**EXTRACT PROVIDED:**

—————

Performance problem with SIMD support

I am comparing the performance of our code generated with Clang++ 3.3 and with G++ 4.5.1 for Linux x86_64 (Fedora 14).

Clang++ code performs generally a bit better than G++ code, but one of the differences in a few test cases is attributable to some SIMD code. It uses SSE2 and SSE4.1 instructions to accelerate some small functions that are used often.

In January I reported lack of support for __builtin_ia32_blendvpd as a bug. I learned that we have to use _mm_blendv_pd from xmmintrin.h instead of the __builtin_ form. This was the final comment from Eli Friedman : The _mm_ forms are preferred because they are standardized; we consider the __builtin_ versions an implementation detail.

I converted all of our code to use the _mm_ forms for Clang++ builds. Now I have discovered that our code actually runs more slowly with the SIMD instructions than without.

With G++ 4.5.1, the test case runs in 69 sec. with SIMD and 84 sec. without SIMD.

With C++ 3.3, the same test case runs in 73 sec. with SIMD and 64 sec. without SIMD.

We discovered that the function gcopy2 was at the top of the profiler's list, and fcopy2 and dcopy2 were also in the top 5. A stack trace pointed to our SIMD code as the caller, and this indicated we should try compiling without the SIMD code.

—————

**PROBLEM DESCRIPTION:**
Using the post about SIMD performance, answer the following:
(a) Which Linux distribution and version does the comparison use?
(b) Which function should be used in place of __builtin_ia32_blendvpd, and from which header?
(c) Which function was at the top of the profiler's list?

**DATA EXCERPT:**
—————

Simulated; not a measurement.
{"formula": "Cd2TeSe", "space_group": "P3m1", "property": "infrared spectrum", "method": {"name": "r²SCAN+rVV10, from the harmonic vibrations at Γ and the Born charges, with the response to a field in r²SCAN", "program": "dft", "known_error": "In our tests of r²SCAN on 200 measured infrared and Raman lines of 41 crystals, half of the frequencies were within 1.6% and nine in ten within 7%, soft ones worst, but no intensity was compared with a measurement."}, "notes": ["By symmetry, the optical modes are 3A1 + 3E, seen in both Raman and infrared spectra.", "Only a few kinds of bond are examined in naming a mode's motion, so it may also stretch others.", "The lines are at their harmonic, transverse frequencies. Stability away from Γ wasn't calculated. Intensities are areas, averaged over directions and for a mole of the formula as it's written. A relative one has the largest as 100. Brackets give the direction of the field that is absorbed. Only the main shares of the kinetic energy are given.", "The values leave out spin–orbit coupling.", "The remaining notes are on the crystal's structure and ground state.", "Without spin–orbit coupling, a narrow gap in r²SCAN+rVV10 of a compound of Sb, Te, Hg or Tl can be too wide as well as too narrow.", "With spin–orbit coupling a gap in r²SCAN+rVV10 is usually too narrow, so it needn't be nearer the real one than the gap without."], "caution": "Some of these results are doubtful; see the notes after them.", "structure": {"cell": {"a": 4.459, "c": 7.303}, "sites": [["Cd", "1a", 0, 0, 0], ["Cd", "1b", "1/3", "2/3", 0.4678], ["Te", "1a", 0, 0, 0.613], ["Se", "1b", "1/3", "2/3", 0.1059]], "relaxed_in": "r²SCAN+rVV10", "starting_structure": "a calculated one from the Materials Project"}, "values": {"infrared_active_lines": 6, "strongest_line_cm-1": 157, "its_intensity_km_per_mol": 182, "total_intensity_km_per_mol": 555, "highest_polar_longitudinal_frequency_cm-1": 196, "lines": [{"frequency_cm-1": 28, "symmetry": "E (⊥ c)", "relative_intensity": 0, "raman_active": true, "kinetic_energy": "Cd 60%, Te 21%, Se 19%"}, {"frequency_cm-1": 115, "symmetry": "A1 (∥ c)", "relative_intensity": 3, "raman_active": true, "kinetic_energy": "Cd 79%, Se 15%"}, {"frequency_cm-1": 143, "symmetry": "A1 (∥ c)", "relative_intensity": 63, "raman_active": true, "kinetic_energy": "Te 61%, Cd 39%", "motion": "stretches Cd–Te"}, {"frequency_cm-1": 150, "symmetry": "E (⊥ c)", "relative_intensity": 95, "raman_active": true, "kinetic_energy": "Cd 51%, Te 48%", "motion": "stretches Cd–Te"}, {"frequency_cm-1": 157, "symmetry": "E (⊥ c)", "relative_intensity": 100, "raman_active": true, "kinetic_energy": "Se 62%, Cd 37%", "motion": "stretches Cd–Se"}, {"frequency_cm-1": 177, "symmetry": "A1 (∥ c)", "relative_intensity": 42, "raman_active": true, "kinetic_energy": "Se 67%, Cd 29%", "motion": "stretches Cd–Se"}]}, "measured": ["Measured on CdSe0.5Te0.5 (alloy, wurtzite, P63mc): zone-centre LO phonon 194 cm⁻¹ (single crystal, 300 K, CdSe-like mode, average of A1 and E1, far-infrared reflectivity)."], "ground_state": {"method": "r²SCAN+rVV10", "program": "dft", "energy_above_hull_meV_per_atom": 21, "magnetic_order": "none"}, "notes_on_the_results": {"notes": ["The second strongest line, at 150 cm⁻¹, is 95% as strong as the strongest, so a small error could make them change places.", "The Born charges, as means over directions and each element's atoms, are 2.20 for Cd, −2.05 for Te and −2.35 for Se.", "The remaining notes are on the crystal's structure and ground state.", "Another structure of this formula, one from the Materials Project in space group P-4m2, lies 6 meV per atom below the crystal."]}, "run_times": {"this_property": ["r²SCAN+rVV10 finite-difference Γ-point phonons with their ground state (4 atoms, 375 k-points): 35 s on 16 vCPUs (AMD EPYC).", "r²SCAN DFPT permittivity and Born charges with their ground state (4 atoms, 375 k-points, further k-points of its own for the field's response): 22 s on 16 vCPUs (AMD EPYC).", "Together these used 15 vCPU-minutes."]}}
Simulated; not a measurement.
{"step": "CH2C(O)O* → CHC(O)O* + H*", "face": "Ru(10-11)", "about": "Part of a network of reactions for the thermal atomic layer deposition of Ru on itself. The slab was cut from the crystal at rev-vdW-DF2's lattice (a = 2.711, c = 4.276 Å), and is 6.5 Å thick, with its lowest 50% of atoms held. In rev-vdW-DF2 its surface energy is 10% above that of the lowest face that was tried, (0001). In rev-vdW-DF2's tests of this slab with Cl, CO and an adatom, a finer k-mesh than the energies' moved an energy of adsorption by up to 0.02 eV (1.0%), a wider cell (where the site was the same) by 0.008 eV (0.4%), and more held layers by 0.09 eV (4.8%), where the percentages are of those energies' mean size.", "method": "Plane-wave PAW DFT in our DFT code. rev-vdW-DF2 made the structures and vibrations, from starts that learned potentials proposed, and r²SCAN+rVV10, optB88-vdW and RPBE are single points on those structures. optB88-vdW is close kin to rev-vdW-DF2, so their agreement shows little, and RPBE has no dispersion, so it binds large fragments too weakly. A star marks what is adsorbed. Each fragment is alone in its cell on a clean face, where a film that grows is crowded and rough. Energies are electronic, with no zero-point energy unless they say so. The slab is Ru56, with its lowest 28 atoms held, in a cell of 0.93 nm² by 22.5 Å, with a dipole correction. Its k-mesh is 2×2 shifted for structures and 3×3 for energies, which are extrapolated from a Gaussian smearing of 0.2 eV. Each energy had a search for lower electronic states. rev-vdW-DF2's also tested for a magnet, and the other methods have spin only where it found one. Reactants and products are each at their lowest found, and apart, from runs that aren't among those timed here. Atoms count as bonded within 1.22 times the sum of their covalent radii plus 0.1 Å, and hollows of different stacking aren't told apart.", "search": "The learned potential PET-MAD began 18 scans and 40 guesses with the bonds half made, and refined the lowest, which it also tried at 24 other places. Another learned potential climbed from 32 copies of the lowest tops. DFT tried 3 of the lowest paths, and a lower one may exist. Moves between sites and conformers are taken to be faster than the step. One calculator jumped between all these structures, which is the likely cause of any warning on its trajectory's energy.", "known_errors": ["Against 15 barriers of small molecules on Ru, Rh, Ir and NiAl, derived from measurements (three are those of functionals that match molecular beams, one of them RPBE), the mean absolute error was 0.41 eV (46% of the mean size) in rev-vdW-DF2, 0.50 (55%) in r²SCAN+rVV10, 0.35 (39%) in optB88-vdW and 0.16 (18%) in RPBE. On average rev-vdW-DF2 put the 7 from the gas 0.56 eV (77%) too low, the 5 splittings on the surface 0.29 eV (31%) too low and the 3 recombinations 0.28 eV (22%) too high. In rev-vdW-DF2, 29 differences between them of over 0.2 eV (0.87 on average) were 58% off, and 86% had the right sign. So rev-vdW-DF2 missed our pass mark (0.2 eV and 25%, with differences under 50% off and 85% right in sign). RPBE met it. Trends between faces are barely tested. No measured case had a halogen, a precursor or a large ligand, or was on Mo or a silicide.", "A random 162 steps were searched again on PET-MAD alone, about three times as hard and from another seed. In rev-vdW-DF2 its top was over 0.1 eV lower (about 14% of a typical barrier) in 24, and that much higher in 11. Only 10 of the lower ones were converged saddles that lead to the products, and those were at most 0.5 eV lower.", "As a test of the program alone, VASP made r²SCAN+rVV10 single points on the same structures for 83 steps of smaller fragments without spin. Its barriers differed from our DFT code's by a mean 0.003 eV (0.5% of their mean size), and by at most 0.01."], "outcome": "The top is a saddle that was converged on DFT's forces, with a negative curvature along its mode. DFT relaxations from its two sides gave the structures before and after it.", "top_above_the_reactants_eV": {"rev-vdW-DF2": 0.72, "r²SCAN+rVV10": 0.81, "optB88-vdW": 0.75, "RPBE": 0.54, "range": "0.27 eV, 38% of their mean size (0.09 eV without RPBE)"}, "reaction_energy_eV": {"rev-vdW-DF2": 0.08, "r²SCAN+rVV10": 0.12, "optB88-vdW": 0.1, "RPBE": -0.09, "range": "0.21 eV, of values near zero (0.04 eV without RPBE)", "signs": "differ"}, "rates": {"about": "By transition-state theory, at kT/h over the highest in free energy of the top and the two sides, with no tunnelling, diffusion or count of equivalent paths. Where two fragments meet, a constant is per site, and is to be multiplied by both coverages. The adsorbate's atoms vibrate harmonically on a rigid slab, with imaginary modes and those under 50 cm⁻¹ raised to that, which understates the entropy of what is loosely bound.", "°C": [200, 300, 400], "forward": {"rev-vdW-DF2_zero_point_change_to_the_top_eV": -0.14, "rev-vdW-DF2_prefactor_over_the_top_at_300_°C_per_s": "2.5e+13", "log10_rate_constant_per_s": {"rev-vdW-DF2": [7.1, 8.3, 9.1], "r²SCAN+rVV10": [6.1, 7.5, 8.4], "optB88-vdW": [6.8, 8.0, 8.9], "RPBE": [9.0, 9.9, 10.5], "range": [2.9, 2.4, 2.1], "range_without_RPBE": [1.0, 0.8, 0.7]}}, "backward": {"rev-vdW-DF2_zero_point_change_to_the_top_eV": -0.01, "rev-vdW-DF2_prefactor_over_the_top_at_300_°C_per_s": "1.2e+13", "log10_rate_constant_per_s": {"rev-vdW-DF2": [6.2, 7.5, 8.4], "r²SCAN+rVV10": [5.8, 7.1, 8.0], "optB88-vdW": [6.2, 7.5, 8.3], "RPBE": [6.4, 7.6, 8.5], "range": [0.6, 0.5, 0.5], "range_without_RPBE": [0.4, 0.4, 0.4]}}}, "in_rev-vdW-DF2": {"apart": {"CH2C(O)O*": "C to 1 Ru (×2); O to 2 Ru; O to 1 Ru", "CHC(O)O*": "C to 2 Ru; O to 2 Ru", "H*": "H to 3 Ru"}, "along_the_path": {"before": {"eV_against_the_top_on_the_structures_mesh": -0.22, "parting_C1–H3_Å": 1.18, "bonded": "C to 2 Ru; H to 1 Ru; O to 2 Ru"}, "top": {"eV_against_the_top_on_the_structures_mesh": 0.0, "parting_C1–H3_Å": 1.59, "bonded": "C to 2 Ru; H to 1 Ru; O to 2 Ru"}, "after": {"eV_against_the_top_on_the_structures_mesh": -0.57, "parting_C1–H3_Å": 2.69, "bonded": "C to 2 Ru; H to 3 Ru; O to 2 Ru"}}, "at_the_top": {"bonds_to_the_slab_Å": {"C1–Ru(s)": [2.09, 2.15], "H3–Ru(s)": [1.67], "O6–Ru(s)": [2.08, 2.1]}, "own_bonds_Å": {"C1–H2": 1.1, "C1–C4": 1.49, "C4–O5": 1.21, "C4–O6": 1.4}, "bader_charge_e": -0.91, "bader_charges_e": {"C1": -0.31, "H2": 0.07, "H3": -0.03, "C4": 1.44, "O5": -1.08, "O6": -0.99}, "work_function_eV": {"clean": 5.2, "with_it": 5.8}, "d_band_centre_of_the_bonded_atoms_when_clean_eV": -1.38, "largest_move_of_a_slab_atom_Å": 0.11, "wavenumbers_cm-1": "837i 51 133 258 290 322 334 414 597 657 720 791 934 1020 1150 1705 1802 2992", "structure_Å": "C1 0.00 0.00 1.57; H2 -0.05 -0.82 2.30; H3 1.57 -0.17 1.42; C4 -0.07 1.30 2.29; O5 -0.19 1.43 3.49; O6 0.01 2.45 1.49; Ru(s) 1.20 -0.18 -0.21; Ru(s) -1.48 -0.21 0.10; Ru(s) 1.19 2.55 -0.24; Ru(s) -1.52 2.57 0.08"}}, "run_times": ["a search for a fragment's poses with the learned potential PET-MAD (62 atoms): 240 s on 16 vCPUs (AMD EPYC).", "a search for a step's saddles with the learned potential PET-MAD (62 atoms): 550 s on 16 vCPUs (Intel Xeon).", "rev-vdW-DF2 search for a saddle and its ends in our DFT code, with the learned potential PET-MAD choosing the steps (62 atoms): 503 s on 16 vCPUs (AMD EPYC).", "rev-vdW-DF2 relaxation of a slab in our DFT code (56 atoms): 27 s on 16 vCPUs (AMD EPYC).", "rev-vdW-DF2 single point on a slab in our DFT code, with a search for lower electronic states, 3 runs (56 to 62 atoms): 19 to 250 s each on 16 vCPUs (AMD EPYC).", "r²SCAN+rVV10 single point on a slab in our DFT code, with a search for lower electronic states, 2 runs (56 to 62 atoms): 134 to 381 s each on 16 vCPUs (AMD EPYC, Intel Xeon).", "optB88-vdW single point on a slab in our DFT code, with a search for lower electronic states, 2 runs (56 to 62 atoms): 45 to 63 s each on 16 vCPUs (AMD EPYC, Intel Xeon).", "RPBE single point on a slab in our DFT code, with a search for lower electronic states, 2 runs (56 to 62 atoms): 65 to 163 s each on 16 vCPUs (Intel Xeon).", "searches for saddles and their ends with a learned potential, and not DFT (62 atoms): 12 s on one shared H100.", "rev-vdW-DF2 force constants of an adsorbate by finite differences in our DFT code (62 atoms): 1,049 s on 16 vCPUs (Intel Xeon)."]}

—————

**SOLVED PROBLEM:**
(a) Fedora 14
(b) _mm_blendv_pd, from xmmintrin.h
(c) gcopy2